- _Assignment_: Quote every line below exactly as it reads.

- _Source material_:
--*--

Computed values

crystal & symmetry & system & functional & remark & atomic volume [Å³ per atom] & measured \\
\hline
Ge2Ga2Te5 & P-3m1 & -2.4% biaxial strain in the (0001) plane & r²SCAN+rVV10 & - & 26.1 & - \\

--*--

- _Task answer_:
Computed values

crystal & symmetry & system & functional & remark & atomic volume [Å³ per atom] & measured \\
\hline
Ge2Ga2Te5 & P-3m1 & -2.4% biaxial strain in the (0001) plane & r²SCAN+rVV10 & - & 26.1 & - \\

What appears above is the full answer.